SAN AUGUSTINE, TX (KTRE) - Students at San Augustine Independent School District are now getting their lunch for free. The district has signed up for a federally assisted meal program called the "National School Lunch Program" that allows them to provide free lunches to every single student.
"We have a very, very high percentage of economically disadvantaged students. Our economic disadvantaged percentage is 92 percent of our campus," said Tim Little, the principal at San Augustine High School.
About 80 percent of the kids at the elementary school, and 45 percent of students at the high school qualified for free reduced lunches last year, Little said, which is a reason why they decided to do the program this school year.
"Now, that's a little different than our economically disadvantaged, and it shows a gap in the kids who would be eligible or very close to be eligible for free reduced lunch, either not turning in the paperwork to qualify, or they are just missing the cut off lines," Little said.
The program allows the district to provide free lunches that meet Federal requirements, and in exchange, get reimbursed in subsidies and USDA foods from the U.S. Department of Agriculture for each meal that is served, according to the USDA website.

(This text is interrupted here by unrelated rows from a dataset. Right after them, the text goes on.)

Co 1.891 1.092 6.772
Co 5.674 1.092 6.772
Co 9.456 1.092 6.772
Co 0 4.368 6.772
Co 3.783 4.368 6.772
Co 7.565 4.368 6.772
Co -1.891 7.643 6.772
Co 1.891 7.643 6.772
Co 5.674 7.643 6.772
Si 0 0 7.544
Si 3.783 0 7.544
Si 7.565 0 7.544
Si -1.891 3.276 7.544
Si 1.891 3.276 7.544
Si 5.674 3.276 7.544
Si -3.783 6.552 7.544
Si 0 6.552 7.544
Si 3.783 6.552 7.544
Si 1.891 1.092 9.088
Si 5.674 1.092 9.088
Si 9.456 1.092 9.088
Si 0 4.368 9.088
Si 3.783 4.368 9.088
Si 7.565 4.368 9.088
Si -1.891 7.643 9.088
Si 1.891 7.643 9.088
Si 5.674 7.643 9.088
Co 0 0 9.861
Co 3.783 0 9.861
Co 7.565 0 9.861
Co -1.891 3.276 9.861
Co 1.891 3.276 9.861
Co 5.674 3.276 9.861
Co -3.783 6.552 9.861
Co 0 6.552 9.861
Co 3.783 6.552 9.861
Si 0 2.184 10.633
Si 3.783 2.184 10.633
Si 7.565 2.184 10.633
Si -1.891 5.46 10.633
Si 1.891 5.46 10.633
Si 5.674 5.46 10.633
Si -3.782 8.735 10.633
Si 0 8.735 10.633
Si 3.783 8.735 10.633
Si 3.795 0.018 12.187
Si -1.879 3.269 12.175
Si 1.884 3.257 12.186
Si 5.704 3.259 12.186
Si 0.032 6.532 12.188
Si 7.557 6.532 12.188
Si 3.795 6.565 12.186
Si -5.657 9.819 12.174
Si 1.904 9.821 12.175
Co -1.879 5.452 12.918
Co -3.768 8.728 12.918
Co 0.011 8.728 12.915
Co -0.014 2.161 12.962
Co 3.793 2.211 12.963
Co 7.6 2.164 12.959
Co 1.93 5.436 12.96
Co 5.658 5.438 12.964
Co 3.798 8.758 12.958
Si 1.899 1.086 13.697
Si 5.683 1.088 13.694
Si 0.006 4.361 13.695
Si 7.574 4.362 13.697
Si -1.883 7.638 13.685
Si 1.9 7.641 13.685
Si 5.685 7.64 13.698
Si 9.462 1.089 13.761
Si 3.791 4.364 13.788
Si -1.893 5.485 15.208
Si -3.756 8.722 15.21
Si -0.027 8.722 15.203
Si -0.051 2.155 15.265
Si 3.78 2.208 15.277
Si 7.613 2.159 15.259
Si 1.914 5.445 15.273
Si 5.657 5.451 15.278
Si 3.787 8.791 15.257
Co 1.89 1.095 15.994
Co 5.67 1.093 15.991
Co -0.001 4.368 15.993
Co 7.564 4.368 15.995
Co -1.891 7.644 16.008
Co 1.893 7.643 15.976
Co 5.676 7.646 15.998
Co 9.45 1.091 16.376
Co 3.782 4.372 16.391
Si 3.78 6.665 16.647
Si 1.785 9.768 16.644
Si 1.796 3.225 16.654
Si 5.764 3.223 16.653
Si -1.892 3.394 16.677
Si -3.776 6.556 16.685
Si -0.005 6.554 16.663
Si -5.575 9.773 16.673
Si -1.896 9.822 16.681
P 9.411 1.053 18.441
P 3.795 4.385 18.454
F 8.226 1.737 19.23
F 3.704 9.494 19.203
F -0.756 1.703 19.269
F 3.747 3.013 19.25
F 4.991 5.033 19.253
F 2.623 5.093 19.265
F 0.536 8.799 19.647
P 0.068 7.277 19.81
F 8.244 4.702 20.014
F -1.486 7.564 19.999
F 6.644 7.394 20.28
P -4.368 8.925 20.565
F 0.042 4.139 20.715
F 5.995 1.975 20.909
F 1.518 2.304 21.136
F 0.447 7.12 21.348
F 5.635 9.295 21.334
P 4.786 1.142 21.539
P 8.177 4.273 21.555
P 1.068 3.661 21.851
F 6.717 4.823 21.865
F -3.461 8.713 21.859
F -2.354 5.514 22.142
F 4.257 2.279 22.529
F 5.636 0.322 22.604
F -0.008 3.026 22.834

A slab (Co36F21P7Si72), relaxed in rev-vdW-DF2 with the first 54 atoms held:
136
Lattice="11.3475 0 0 -5.6737 9.8272 0 0 0 27.5" pbc="T T F"
Si 0 2.184 6
Si 3.783 2.184 6
Si 7.565 2.184 6
Si -1.891 5.46 6
Si 1.891 5.46 6
Si 5.674 5.46 6
Si -3.782 8.735 6
Si 0 8.735 6
Si 3.783 8.735 6
Co 1.891 1.092 6.772
Co 5.674 1.092 6.772
Co 9.456 1.092 6.772
Co 0 4.368 6.772
Co 3.783 4.368 6.772
Co 7.565 4.368 6.772
Co -1.891 7.643 6.772
Co 1.891 7.643 6.772
Co 5.674 7.643 6.772
Si 0 0 7.544
Si 3.783 0 7.544
Si 7.565 0 7.544
Si -1.891 3.276 7.544
Si 1.891 3.276 7.544
Si 5.674 3.276 7.544
Si -3.783 6.552 7.544
Si 0 6.552 7.544
Si 3.783 6.552 7.544
Si 1.891 1.092 9.088
Si 5.674 1.092 9.088
Si 9.456 1.092 9.088
Si 0 4.368 9.088
Si 3.783 4.368 9.088
Si 7.565 4.368 9.088
Si -1.891 7.643 9.088
Si 1.891 7.643 9.088
Si 5.674 7.643 9.088
Co 0 0 9.861
Co 3.783 0 9.861
Co 7.565 0 9.861
Co -1.891 3.276 9.861
Co 1.891 3.276 9.861
Co 5.674 3.276 9.861
Co -3.783 6.552 9.861
Co 0 6.552 9.861
Co 3.783 6.552 9.861
Si 0 2.184 10.633
Si 3.783 2.184 10.633
Si 7.565 2.184 10.633
Si -1.891 5.46 10.633
Si 1.891 5.46 10.633
Si 5.674 5.46 10.633
Si -3.782 8.735 10.633
Si 0 8.735 10.633
Si 3.783 8.735 10.633
Si 3.794 0.018 12.187
Si -1.88 3.27 12.175
Si 1.883 3.258 12.186
Si 5.704 3.26 12.186
Si 0.031 6.531 12.188
Si 7.557 6.532 12.187
Si 3.795 6.565 12.186
Si -5.657 9.819 12.175
Si 1.903 9.821 12.175
Co -1.88 5.453 12.918
Co -3.768 8.727 12.919
Co 0.01 8.727 12.915
Co -0.015 2.162 12.962
Co 3.793 2.211 12.961
Co 7.6 2.165 12.959
Co 1.929 5.435 12.961
Co 5.658 5.438 12.964
Co 3.797 8.759 12.958
Si 1.898 1.087 13.696
Si 5.682 1.088 13.692
Si 0.006 4.362 13.697
Si 7.574 4.363 13.699
Si -1.884 7.638 13.687
Si 1.9 7.641 13.684
Si 5.684 7.641 13.698
Si 9.461 1.089 13.76
Si 3.79 4.364 13.788
Si -1.893 5.486 15.208
Si -3.757 8.722 15.212
Si -0.028 8.721 15.203
Si -0.053 2.159 15.265
Si 3.778 2.208 15.275
Si 7.614 2.16 15.258
Si 1.915 5.445 15.274
Si 5.657 5.452 15.277
Si 3.785 8.79 15.257
Co 1.887 1.095 15.992
Co 5.669 1.093 15.987
Co 0 4.37 15.995
Co 7.565 4.37 15.999
Co -1.891 7.644 16.012
Co 1.892 7.643 15.974
Co 5.674 7.646 15.998
Co 9.447 1.092 16.38
Co 3.783 4.371 16.388
Si 5.765 3.221 16.646
Si 1.784 9.767 16.642
Si 1.795 3.224 16.658
Si -1.891 3.395 16.679
Si -3.778 6.558 16.686
Si -0.006 6.556 16.666
Si 3.778 6.664 16.651
Si -5.582 9.777 16.666
Si -1.897 9.823 16.682
P 9.389 1.069 18.449
P 3.815 4.363 18.451
F 8.198 1.766 19.216
F 3.788 2.986 19.232
F 5.026 5.008 19.238
F 3.667 9.519 19.223
F -0.781 1.718 19.275
F 2.66 5.066 19.284
F 0.493 8.856 19.642
F -4.268 9.248 19.666
P 0.298 7.279 19.829
P -4.351 7.768 20.272
F -1.172 7.336 20.445
F -0.019 4.29 20.616
F 5.433 7.749 20.561
F 1.469 2.442 20.937
F 5.81 1.813 21.008
F 1.102 7.138 21.193
P 4.554 0.983 21.552
F -3.865 8.136 21.741
P 0.732 3.541 21.822
P 7.903 4.094 21.793
F 6.581 4.991 21.882
F -0.5 2.64 22.285
F -2.444 5.159 22.442
F 5.346 0.074 22.59
F 4.031 2.078 22.588
F 7.652 3.225 23.098

A slab (Co36F24P8Si72), relaxed in rev-vdW-DF2 with the first 54 atoms held:
140
Lattice="11.3475 0 0 -5.6737 9.8272 0 0 0 27.5" pbc="T T F"
Si 0 2.184 6
Si 3.783 2.184 6
Si 7.565 2.184 6
Si -1.891 5.46 6
Si 1.891 5.46 6
Si 5.674 5.46 6
Si -3.782 8.735 6
Si 0 8.735 6
Si 3.783 8.735 6
Co 1.891 1.092 6.772
Co 5.674 1.092 6.772
Co 9.456 1.092 6.772
Co 0 4.368 6.772
Co 3.783 4.368 6.772
Co 7.565 4.368 6.772
Co -1.891 7.643 6.772
Co 1.891 7.643 6.772
Co 5.674 7.643 6.772
Si 0 0 7.544
Si 3.783 0 7.544
Si 7.565 0 7.544
Si -1.891 3.276 7.544
Si 1.891 3.276 7.544
Si 5.674 3.276 7.544
Si -3.783 6.552 7.544
Si 0 6.552 7.544
Si 3.783 6.552 7.544
Si 1.891 1.092 9.088
Si 5.674 1.092 9.088
Si 9.456 1.092 9.088
Si 0 4.368 9.088
Si 3.783 4.368 9.088
Si 7.565 4.368 9.088
Si -1.891 7.643 9.088
Si 1.891 7.643 9.088
Si 5.674 7.643 9.088
Co 0 0 9.861
Co 3.783 0 9.861
Co 7.565 0 9.861
Co -1.891 3.276 9.861
Co 1.891 3.276 9.861
Co 5.674 3.276 9.861
Co -3.783 6.552 9.861
Co 0 6.552 9.861
Co 3.783 6.552 9.861
Si 0 2.184 10.633
Si 3.783 2.184 10.633
Si 7.565 2.184 10.633
Si -1.891 5.46 10.633
Si 1.891 5.46 10.633
Si 5.674 5.46 10.633
Si -3.782 8.735 10.633
Si 0 8.735 10.633
Si 3.783 8.735 10.633
Si -1.871 3.312 12.139
Si 1.855 3.26 12.14
Si -0.017 6.52 12.146
Si 0.032 0.025 12.15
Si 3.72 0.018 12.153
Si 7.571 0 12.154
Si 5.665 3.309 12.159
Si 3.788 6.533 12.167
Si 7.568 6.538 12.153
Co -0.055 8.719 12.892
Co 3.731 2.223 12.973
Co 7.604 2.222 12.989
Co 1.882 5.418 12.992
Co 3.816 8.751 12.985
Co -0.016 2.206 13.087
Co 5.679 5.464 13.142
Co -3.793 8.709 13.056
Co -1.888 5.47 13.164
Si 5.656 1.096 13.466
Si 9.457 1.1 13.639
Si 1.862 7.645 13.558
Si 1.875 1.073 13.743
Si 0.002 4.373 13.686
Si 3.765 4.381 13.74
Si 7.574 4.375 13.656
Si -1.91 7.657 13.672
Si 5.676 7.654 13.654
Si 3.674 2.247 15.239
Si -0.155 8.748 15.161
Si 3.791 8.748 15.239
Si 7.658 2.26 15.28
Si 1.848 5.425 15.273
Si -0.027 2.232 15.359
Si 5.712 5.487 15.427
Si -3.785 8.666 15.362
Si -1.875 5.469 15.458
Co 5.668 1.182 15.664
Co 1.837 7.654 15.808
Co 1.819 1.008 16.146
Si 1.706 9.805 16.285
Co 3.785 4.407 16.402
Co 9.359 1.003 16.541
Si 5.684 3.204 16.501
Si 0.059 6.676 16.6
Si 3.657 6.656 16.573
Co -1.884 7.779 16.555
Si 5.615 9.794 16.579
Si 3.91 0.228 16.689
Co 7.625 4.314 16.728
Co 0.008 4.447 16.671
Co 5.68 7.613 16.685
Si -1.82 3.207 16.768
Si 1.912 3.317 16.752
Si -3.72 6.537 16.793
F 4.336 0.833 18.168
P 1.6 1.663 18.163
P 3.935 4.589 18.443
P 8.746 0.358 18.469
P -1.656 7.973 18.596
F 2.88 8.629 18.692
F 0.133 1.866 18.784
P 7.541 3.834 18.762
P 0.187 4.701 18.757
P 5.802 7.816 18.757
F 7.317 0.733 19.033
F 5.277 5.186 19.051
F 3.013 5.597 19.233
F -0.296 8.5 19.183
F 8.649 2.853 19.345
F 6.338 2.987 19.339
F 0.62 6.125 19.302
F 3.82 3.395 19.449
F -5.201 9.24 19.367
F -1.826 6.712 19.518
F 6.946 7.07 19.54
F -2.605 8.877 19.457
F 2.279 1.387 19.55
F 1.222 3.922 19.674
F 9.54 0.595 19.804
F -0.995 4.465 19.758
F 4.686 7.505 19.819
F 7.661 4.832 19.96
F 5.091 0.928 21.269
F 1.232 9.251 21.735
F 7.2 1.786 22.029
P 6.152 0.65 22.42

"We can do this new program where they will take our percentage of free reduced lunch and take our total lunches served and reimburse us on a percentage based on our percentage in the past," Little said. "We've chosen to go that route. It doesn't provide us any more funding. Our cafeteria is still being funded at the same level that they were last year, but it does allow us to offer the free lunches to all the kids and that allows us to catch those kids who probably qualify or are very near qualifying, but we're not catching right now."
The kids were surprised their lunches were free this year, Little said. He said so far, the program has been received positively in the community. He said the Food Services Director, Mary Johnson, was the person that pushed for the program.
"It was a lot of work on her part to apply for this and to do the work to make this happen. She did that all on her own," Little said. "It was something that she wanted to bring to the district, and she brought it to us and said it was something she was going to work towards doing this year."
However, there are several challenges. Right now, the district is trying real hard to pick foods that are going to be well received by the kids, Little said.
"It's a real challenge. Middle school and high school kids can be very, very picky. And, of course, the federal guidelines on what we have to serve are very rigid, and we have very specific ways we have to construct the meal offerings," Little said.
However, they are trying new menu items including Hispanic and Asian food items that the kids are enjoying, he said.
"It's never 100 percent because when you have to put four different things on the tray, and it has to be the same four things for every kid. You're never going to get 100 percent. You will see the food in the trash because we do have to serve food to the kids that they are just not eating," Little said.
Yet, the kids do have some options and can continue to pay for snack bar items like wings, chicken nuggets, and pizza if they choose.
"The kids were surprised, and the ones who had been paying didn't have to pay. But it's been very positively received. The community has received it very positively. It's not changing what we're doing in the cafeteria," Little said. "We're still serving the same kinds of meals that we were before. There hasn't been a change in the quality of the meal. They are exactly what we served last year other than the menu modifications we made to try to find things that the kids want to eat."